Saturday, April 4, 2009
Damn. It's Too Late to Get a Bigger Box - Got Any Ideas?
Deceased and wife, Ann Hines
South Carolina man's corpse cut to fit coffin
Apr 03 2009 01:04PM CST
By JEFFREY COLLINS - Associated Press Writer
James Hines was a giant _ a 6-foot-7, 300-pound preacher and funk musician so big that after he died in 2004, a macabre rumor began circulating in this small town that the undertaker had to cut off his legs to fit him in the coffin.
This week, after years of whispers, Hines' body was exhumed, and the gruesome story appeared to be all too true.
The coroner's office said only that it had found "undesirable evidence," and a criminal investigation has been opened. But Hines' widow said investigators told her that his legs had been cut off between the ankle and calf, and his feet had been placed inside the casket.
"It's just like pulling the scab off an old sore. I was kind of like smoothing things out. But now it's like starting all over again," Ann Hines said Thursday, with her attorney, Abner Beasley, at her side, two days after investigators pulled the casket from the ground, lifted the lid, photographed the contents and returned it to the earth, all without leaving the graveyard.
Under South Carolina law, destroying or desecrating human remains is punishable by one to 10 years in prison.
"It's also punishable by a big dollar award to the grieving widow," said Beasley.
Reached this week, a man who identified himself as the owner of Cave Funeral Home, which handled the funeral, declined to comment.
The allegations were so startling that funeral directors around the country are talking about the case.
"You hear old wives' tales about this around the turn of the century, but, no, this was a shock to me," said Doggett Whitaker, a past president of the National Funeral Directors Association.
Ann Hines said that she and her family went to the funeral home after her husband's death to make the final arrangements, and she picked out a standard-size casket.

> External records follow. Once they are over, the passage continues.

[r2SCAN+D3(BJ)-ATM] tetragonal AgSrSCl (#129), -2.4% uniaxial deformation along [001]: calculated minimum direct energy gap = 1.692 eV
[r2SCAN meta-GGA] hexagonal BiBaLi (#187): atomic volume = 34.0 Å³ per atom
[DFT (PBEsol)] tetragonal Fe2LaC2 (#139), +1.5% (001) biaxial strain: lowest zone-center optical phonon frequency (negative if imaginary) = 102.1 cm^-1
[vdW-DF-cx] ZnSe (P3m1), +2% biaxial strain in the (0001) plane: strain energy = 6.378 meV/atom, average in-plane stress (tensile positive) = 2.193 GPa
[DFT (PBEsol)] cubic ordered Mg0.25Hg0.75S (#215): atomic volume = 24.7 Å³ per atom
[DD-r2SCANH] monoclinic MnMgSe2 (#8) (remark: not the ground state): highest spin magnetic moment among all atomic sites = 4.589 Bohr magnetons
[DSH] monoclinic Hg3SbI3 (#6): calculated minimum direct energy gap = 1.219 eV
[DFT-LDA] hexagonal TiZrBSe (#187): DOS near EF (about ±0.2 eV) = 0.521 states/eV per atom
[PBE0] monoclinic ordered AlSCl0.5Br0.5 (#8): calculated energy band gap = 5.18 eV
[HSE06 hybrid DFT] monoclinic NbAlO4, +1% (001) biaxial strain: calculated energy band gap = 5.09 eV
[DFT (PBEsol)] hexagonal PdSrSi (#194): bulk modulus B0 = 72 GPa
[DFT (PBEsol)] tetragonal ordered In0.25Ga0.5Al0.25As (#82) (remark: without LO-TO splitting): top zone-centre optical mode = 339 cm^-1
[rev-vdW-DF2] r-BS (remark: without LO-TO splitting): top zone-centre optical mode = 1031 cm^-1 [measured: highest zone-centre phonon = 1047 cm⁻¹ (rhombohedral, gamma-GaS type, powder, 300 K, Raman spectroscopy)]
[HSE06 hybrid DFT] orthorhombic PbGe3Si (#44): atomic volume = 25.4 Å³ per atom
[HISS] tetragonal PbCdP2 (#122), at the lattice parameters of CdGeP2: calculated energy band gap = 1.07 eV
[r2SCAN meta-GGA] palmierite-type V2Sr3O8, -3.6% (0001) biaxial strain: mean high-frequency relative permittivity = 3.704, orientationally averaged refractive index in the long-wavelength limit = 1.925, birefringence Δn (ne − no) = 0.008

At the funeral, only the top half of the lid was open, showing Hines from the chest up, she said. She said nobody ever suggested a bigger box.
Funeral directors sometimes pull up the knees or shift the padding in the coffin to make sure the body fits. But the best solution is usually a longer casket, Whitaker said, adding: "Just being upfront and honest with the family is the best path to take."